Getting on priority list for bypass pleases city

Taneytown has long sought road

October 02, 2005|By SHERIDAN LYONS | SHERIDAN LYONS,SUN REPORTER

Taneytown officials say they were pleased to learn that Carroll County officials have put a long-planned town bypass back on the priority list for state road projects.

"That's an appropriate reaction," said Steven C. Horn, county director of planning, noting that the priority list is the first step in a long process. "It's been part of the county's wish list for over 20 years."

"We're back on the list," said Mayor W. Robert Flickinger. "We call it an `extension.' Don't say `bypass.'"

Nancy B. McCormick, Taneytown's director of economic development, said she calls it "an accessor or connector, not a bypass. ... Bypass is a dirty word in Annapolis."

Whatever it's called, the three-plus miles of road would divert traffic west of downtown, Horn said. The first leg exists: Antrim Boulevard, which extends off the traffic circle on Route 140, southeast of town, and ends at Trevanion Road.

The proposed route would continue Antrim Boulevard across Trevanion Road and curve north, crossing Francis Scott Key Highway (Route 194) before connecting back to Route 140 northwest of town, he said.

"It creates economic development opportunities," Horn said, because it would give road access to industrially zoned land and relief for congestion on Baltimore Street, Taneytown's main road.

"It would provide an opportunity for heavier truck traffic to avoid main street and the historic properties that front on Baltimore Street," he said, noting that Taneytown has a downtown beautification project under way.

McCormick said having traffic bypass downtown wouldn't hurt merchants but would open access to potential industrial sites.

"This is a good thing," McCormick said, and the city wants to help. "The state is kind of looking at things that are a little new, partnerships with counties [or] a developer who is affected by the connector or bypass - or whatever you call it."

Flickinger said, "If we could get the people to donate the land, we could keep the price down. One man said he would donate, because he'd get more for his property" with the road access.

McCormick said the town has some of the largest industrial property that is undeveloped in the county.

"This access road would open that up, this land that is now landlocked," she said, but cautioned that "making the list is a first step, then that list goes to the state. There has not even been any planning."

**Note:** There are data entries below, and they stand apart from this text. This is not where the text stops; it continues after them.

Computed properties of FeCo2Si (P4/mmm)

FeCo2Si was derived from FeCo2Ga (P4/mmm) by replacing Ga by Si.

How was it computed?
We optimised the atoms and lattice with plane-wave PBEsol in VASP, keeping the symmetry. For comparison we relaxed it with the machine-learned potential SevenNet-0.

Computing times, on virtual CPUs of a shared Intel Xeon server
Method | k-points | One run
PBEsol (VASP) | 10×10×14 | not given
OFR2 (VASP) | 10×10×14 | not given
r2SCAN (VASP) | 10×10×14 | not given
RPA@PBEsol (VASP) | n/a | not given
SevenNet-0 | n/a | under 1 s on 1 CPU
PBEsol+DMFT (w2dynamics) | 22×18×18 | 12 min on 8 CPUs
One run is the wall time to compute the 4-atom cell from scratch, at fixed geometry with those k-points, plus any analysis of its bands, orbitals and charges, which differs between methods. The RPA's time for a cell covers about twenty starts of its program, on the primitive cell and several k-meshes, which count as one run. DMFT's k-points and times are for primitive cells, which can have fewer atoms, and one run covers its bands and all the iterations of its loop.

The anisotropy is the energy with the spins across an axis, as a mean over such directions, less that with them along it. Here that axis is the crystal's main axis of symmetry. It is the spin-orbit part alone, with no dipolar or shape energy, for a perfectly ordered crystal at 0 K, from the magnetic force theorem on a finer k-mesh than the one listed (in the first method, 17×17×23). In tests on 17 metals, PBEsol gave the measured sign for 16, but came within a factor of two for only 10. Bulk FeCo2Si was computed with parallel spins. At its relaxed geometry under PBEsol, one antiparallel start ends about 55 meV per magnetic atom higher, and no other order was tried.

Where are the atoms?
The crystal is tetragonal (P4/mmm). Its primitive cell in POSCAR format:
FeCo2Si
1.0
3.8781 0 0
0 3.8781 0
0 0 2.8458
Fe Co Si
1 2 1
Direct
0 0 0
0 0.5 0.5
0.5 0 0.5
0.5 0.5 0

What does the calculation predict?
Property | PBEsol | SevenNet-0
Formation energy (eV/atom) | −0.358 | −0.332
Spin moment per atom (μB) | 1.29 | n/a
Volume per atom (Å³) | 10.70 | 10.83
Magnetocrystalline anisotropy (positive for an easy axis), in meV/atom | −0.035 | n/a

It has no band gap in PBEsol, and the states at the Fermi level are mainly Co d and Fe d. LDA in the program GPAW has no result, as it relaxes the crystal to another structure. Dynamical mean-field theory (PBEsol+DMFT in w2dynamics; U = 7.3 eV and J = 0.88 eV on Co d; U = 6.6 eV and J = 0.82 eV on Fe d) describes the paramagnet at 600 K. Such results depend on U and J. The paramagnet is a bad metal, in which d electrons of Fe scatter too strongly to form quasiparticles, so it has no mass enhancement. It has unscreened d moments of up to 2.4 μB.

What has been measured?
A sample of this composition has been made, with a cell that fits Fm-3m (Balke et al., 2006).

What is known of its stability?
At 0 K, PBEsol finds no imaginary vibration at the zone centre. The RPA's numerical error is about 5 meV per atom in a crystal with a clear gap and 15 in one without (40 in a magnetic metal), or at times three times that, so it doesn't resolve smaller differences. Its formation energies count from magnetic elements whose own energies can be 0.1 to 0.2 eV per atom off. In RPA@PBEsol (VASP), at the PBEsol geometry and so with some strain energy, this crystal's formation energy from the elements is −0.258 eV/atom.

Monoclinic Pb2ZrRuO6 from first principles

Pb2ZrRuO6 was built from Sr2ZrRuO6 (C2/m; itself made from SrRuO3 by substitution) by replacing Sr by Pb.

The geometry is from PBE (VASP, 520 eV cutoff) under symmetry constraints. Values from the machine-learned potential SevenNet-0 follow a separate relaxation.

Computing times, on virtual CPUs of a shared server
Method | k-points | One run
PBE (VASP) | 6×6×6 | 3.4 min on 8 CPUs
MS2 (VASP) | 6×6×6 | 13 min on 8 CPUs
SevenNet-0 | n/a | under 1 s on 1 CPU
One run is the wall time to compute the 10-atom cell from scratch, at fixed geometry with those k-points, plus any analysis of its bands, orbitals and charges, which differs between methods.

The density of states is a broadened average over interpolated bands, and can be 20% or more from the value at the Fermi level itself. PBE often misses the gap of magnetic compounds like this one. The spins were started parallel, and another order may lie lower.

Monoclinic, C2/m (No. 12), with a = 9.936 Å, b = 5.755 Å, c = 5.791 Å, β = 125.4°
O 8j (0.469, 0.244, 0.213), 4i (0.256, 0, 0.702)
Pb 4i (0.249, 0, 0.239)
Zr 2c (0, 0, 1/2)
Ru 2b (0, 1/2, 0)

Property | PBE | SevenNet-0
Formation energy (eV/atom) | −1.741 | −1.709
Spin moment per atom (μB) | 0.20 | n/a
Volume per atom (Å³) | 13.49 | 13.57
Bulk modulus (GPa) | n/a | 162
Density of states at E_F (states/eV per atom) | 0.30 | n/a

It has no band gap in PBE, and the states at the Fermi level are mainly Ru d and O p.

At 0 K, SevenNet-0 finds it unstable, with imaginary vibration in a supercell of 80 atoms (down to 33i cm⁻¹).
Tetragonal Mg2CrCo5B2 from first principles

The starting structure is that of Mg2CrIr5B2 (P4/mbm), with Ir replaced by Co.

VASP relaxed the atoms and the lattice in PBE, with PBE PAW potentials (B, Mg, Cr_pv, Co), a 520 eV cutoff, Gaussian smearing of 0.1 eV and 3×3×10 k-points along the computed cell's own vectors. The spins are collinear and spin–orbit coupling is left out, so no moment has an orbital part. An atom's moment is the part within a sphere round it, so the atoms' moments needn't add up to the cell's. In a test, such moments on V to Ni lay typically 0.2 to 0.4 μB from measured ordered moments. In a test, a search of spin orders like the one below ended with antiparallel spins for three in four known antiferromagnets, and with parallel ones for seven in eight ferromagnets.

In 2004, the State Highway Administration counted 5.2 cars per minute in the city square in a 12-hour period, she said. Traffic through Taneytown is likely to increase if proposed casinos open in Gettysburg, Pa.

"You know what that's going to do to our traffic: up through Westminster, on 194, from Emmitsburg," she said.

The current $3.2 million street renovation project will add left turn lanes at all four roads in the square, she said. The project runs from the traffic circle on Route 140 to a little past Memorial Park and encompasses improvements for a short stretch of Frederick and York streets, she said. It also includes sidewalks, road resurfacing, street lights and "curb extensions" to narrow lanes, calming traffic.

As for a bypass, Horn said, there are no cost estimates. He said the commissioners were "only looking for planning recognition - the first step" - in the annual priority letter sent to the secretary of transportation."Putting it on the priority list makes it eligible for funding in the future."